_Exercise prompt_:
According to the Schedule 13D text, how many Common Units held by WRSW did the Partnership redeem at the Closing?

_Text segment_:
☆ ☆ ☆
Item 1. | Security and Issuer |
No changes to this Item.
Item 2. | Identity and Background |
Item 2 of the Schedule 13D is hereby supplemented as follows:
The information required by subparagraphs (a), (b), (c) and (f) of this Item with respect to the directors and executive officers of the Reporting Persons is set forth on Schedule I attached hereto and is incorporated herein by reference.
Item 3. | Source and Amount of Funds or Other Consideration |
Item 3 of the Schedule 13D is hereby amended and supplemented as follows:
The information provided or incorporated by reference in Item 4 below is hereby incorporated by reference into this Item 3:
Item 4. | Purpose of the Transaction |
Item 4 of the Schedule 13D is hereby amended and supplemented as follows:
The information previously provided in response to Item 4 is hereby amended and supplemented by adding the following:
On July 31, 2020, Western Refining Southwest, Inc. (“WRSW”), an Arizona corporation and indirect wholly owned subsidiary of MPC, and the Issuer entered into a Redemption Agreement (the “Redemption
Agreement”) pursuant to which the Issuer, following a series of intercompany transactions, transferred all of the outstanding membership interests in Western Refining Wholesale, LLC, a Delaware limited liability company (“WRW”), to WRSW in exchange for the redemption and cancellation of MPLX Common Units held by WRSW. The transaction effects the transfer to MPC of the wholesale fuels distribution business that the Issuer acquired as a result of its acquisition of Andeavor Logistics LP. The Redemption Agreement was approved by the conflicts committee and the board of directors of the Issuer’s general partner. The conflicts committee, which is composed of independent members of the board of directors of the Issuer’s general partner, retained independent legal and financial advisors to assist it in evaluating and negotiating the transaction.
Consistent with the terms of the Redemption Agreement, effective as of 11:59 p.m. on July 31, 2020 (the “Closing”), all of the outstanding membership interests in WRW were transferred to WRSW, and WRW became an indirect, wholly owned subsidiary of MPC.
At the Closing, per the terms of Redemption Agreement, the Partnership redeemed 18,582,088 Common Units (the “Redeemed Units”) held by WRSW. The number of Redeemed Units was calculated by dividing WRW's aggregate valuation of $340 million by the simple average of the volume weighted average New York Stock Exchange prices of a Common Unit for the ten trading days ending at market close on July 27, 2020. Immediately following the redemption of the Redeemed Units, the Issuer cancelled the Redeemed Units pursuant to the terms of the Redemption Agreement.
☆ ☆ ☆
_Excerpted data_:

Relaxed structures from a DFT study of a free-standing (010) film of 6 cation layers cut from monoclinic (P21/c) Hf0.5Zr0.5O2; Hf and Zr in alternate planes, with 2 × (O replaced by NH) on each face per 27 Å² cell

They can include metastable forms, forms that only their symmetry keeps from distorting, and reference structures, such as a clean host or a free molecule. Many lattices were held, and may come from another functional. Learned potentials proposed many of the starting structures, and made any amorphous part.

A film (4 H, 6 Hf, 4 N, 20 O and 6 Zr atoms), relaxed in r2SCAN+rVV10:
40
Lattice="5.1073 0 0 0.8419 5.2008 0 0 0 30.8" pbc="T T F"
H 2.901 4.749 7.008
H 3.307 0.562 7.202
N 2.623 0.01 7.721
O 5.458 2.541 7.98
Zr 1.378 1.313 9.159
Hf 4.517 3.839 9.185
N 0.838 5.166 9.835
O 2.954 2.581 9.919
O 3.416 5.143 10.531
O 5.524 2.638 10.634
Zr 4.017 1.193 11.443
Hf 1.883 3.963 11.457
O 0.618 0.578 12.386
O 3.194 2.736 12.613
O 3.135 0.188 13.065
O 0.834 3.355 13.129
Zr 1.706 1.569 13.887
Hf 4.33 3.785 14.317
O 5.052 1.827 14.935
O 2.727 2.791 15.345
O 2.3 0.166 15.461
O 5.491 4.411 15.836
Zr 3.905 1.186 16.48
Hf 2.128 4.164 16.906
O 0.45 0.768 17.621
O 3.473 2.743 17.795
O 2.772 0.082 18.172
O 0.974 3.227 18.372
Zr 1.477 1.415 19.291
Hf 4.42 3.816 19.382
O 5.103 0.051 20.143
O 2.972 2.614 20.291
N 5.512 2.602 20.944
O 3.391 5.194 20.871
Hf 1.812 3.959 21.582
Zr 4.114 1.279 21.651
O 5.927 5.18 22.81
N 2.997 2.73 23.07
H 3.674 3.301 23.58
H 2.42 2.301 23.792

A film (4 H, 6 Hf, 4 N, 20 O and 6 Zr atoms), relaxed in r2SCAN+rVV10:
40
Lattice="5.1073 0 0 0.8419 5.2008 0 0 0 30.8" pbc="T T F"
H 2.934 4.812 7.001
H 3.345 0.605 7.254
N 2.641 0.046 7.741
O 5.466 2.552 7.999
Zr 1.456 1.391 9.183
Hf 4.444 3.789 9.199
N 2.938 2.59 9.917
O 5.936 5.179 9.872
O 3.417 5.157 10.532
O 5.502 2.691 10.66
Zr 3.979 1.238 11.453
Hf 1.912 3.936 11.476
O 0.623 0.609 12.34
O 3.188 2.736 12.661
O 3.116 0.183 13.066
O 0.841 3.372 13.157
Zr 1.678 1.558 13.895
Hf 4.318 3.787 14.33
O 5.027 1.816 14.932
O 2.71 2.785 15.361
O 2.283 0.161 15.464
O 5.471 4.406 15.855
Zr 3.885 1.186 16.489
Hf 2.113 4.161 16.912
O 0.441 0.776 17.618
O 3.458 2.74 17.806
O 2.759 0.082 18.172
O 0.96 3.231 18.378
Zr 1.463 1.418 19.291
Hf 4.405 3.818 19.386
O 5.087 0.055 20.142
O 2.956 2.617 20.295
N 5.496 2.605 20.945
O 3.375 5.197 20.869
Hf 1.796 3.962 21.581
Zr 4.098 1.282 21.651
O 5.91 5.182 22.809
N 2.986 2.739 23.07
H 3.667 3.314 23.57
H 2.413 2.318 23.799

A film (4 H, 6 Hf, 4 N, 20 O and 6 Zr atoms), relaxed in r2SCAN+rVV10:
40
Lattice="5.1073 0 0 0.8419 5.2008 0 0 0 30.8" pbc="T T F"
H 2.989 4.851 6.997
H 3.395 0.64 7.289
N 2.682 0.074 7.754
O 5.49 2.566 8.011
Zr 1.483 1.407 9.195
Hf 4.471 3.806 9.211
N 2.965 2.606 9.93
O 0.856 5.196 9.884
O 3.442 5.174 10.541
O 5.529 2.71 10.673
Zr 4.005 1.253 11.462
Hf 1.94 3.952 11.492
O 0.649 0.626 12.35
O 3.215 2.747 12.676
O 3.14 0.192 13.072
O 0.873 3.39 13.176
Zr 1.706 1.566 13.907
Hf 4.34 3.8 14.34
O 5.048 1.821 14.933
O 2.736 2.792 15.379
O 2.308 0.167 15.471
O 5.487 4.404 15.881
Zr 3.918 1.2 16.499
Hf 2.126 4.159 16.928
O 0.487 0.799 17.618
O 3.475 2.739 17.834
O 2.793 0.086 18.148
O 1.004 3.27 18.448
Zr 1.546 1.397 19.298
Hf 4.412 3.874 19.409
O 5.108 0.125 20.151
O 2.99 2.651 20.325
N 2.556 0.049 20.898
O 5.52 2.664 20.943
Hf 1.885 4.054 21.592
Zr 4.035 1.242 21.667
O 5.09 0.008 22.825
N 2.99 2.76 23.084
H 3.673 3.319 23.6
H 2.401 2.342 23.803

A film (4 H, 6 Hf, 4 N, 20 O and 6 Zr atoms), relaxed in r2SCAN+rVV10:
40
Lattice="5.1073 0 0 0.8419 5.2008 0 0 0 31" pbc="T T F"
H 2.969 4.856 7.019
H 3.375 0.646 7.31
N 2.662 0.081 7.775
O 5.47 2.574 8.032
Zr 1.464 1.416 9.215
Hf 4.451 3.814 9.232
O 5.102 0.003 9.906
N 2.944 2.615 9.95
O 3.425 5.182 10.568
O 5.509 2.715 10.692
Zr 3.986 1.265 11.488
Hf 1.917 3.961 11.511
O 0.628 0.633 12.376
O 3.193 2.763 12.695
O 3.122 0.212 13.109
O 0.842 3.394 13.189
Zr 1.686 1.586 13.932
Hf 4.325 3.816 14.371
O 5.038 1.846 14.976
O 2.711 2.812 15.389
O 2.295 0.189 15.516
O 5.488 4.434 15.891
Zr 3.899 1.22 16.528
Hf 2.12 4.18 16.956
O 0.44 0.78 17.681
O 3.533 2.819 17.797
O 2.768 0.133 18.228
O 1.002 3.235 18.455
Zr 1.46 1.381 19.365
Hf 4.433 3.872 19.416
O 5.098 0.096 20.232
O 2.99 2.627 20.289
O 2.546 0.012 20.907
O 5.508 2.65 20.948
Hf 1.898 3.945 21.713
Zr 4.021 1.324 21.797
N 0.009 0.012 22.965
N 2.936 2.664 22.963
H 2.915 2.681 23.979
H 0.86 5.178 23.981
☆ ☆ ☆
_Exercise solution_:
18,582,088 Common Units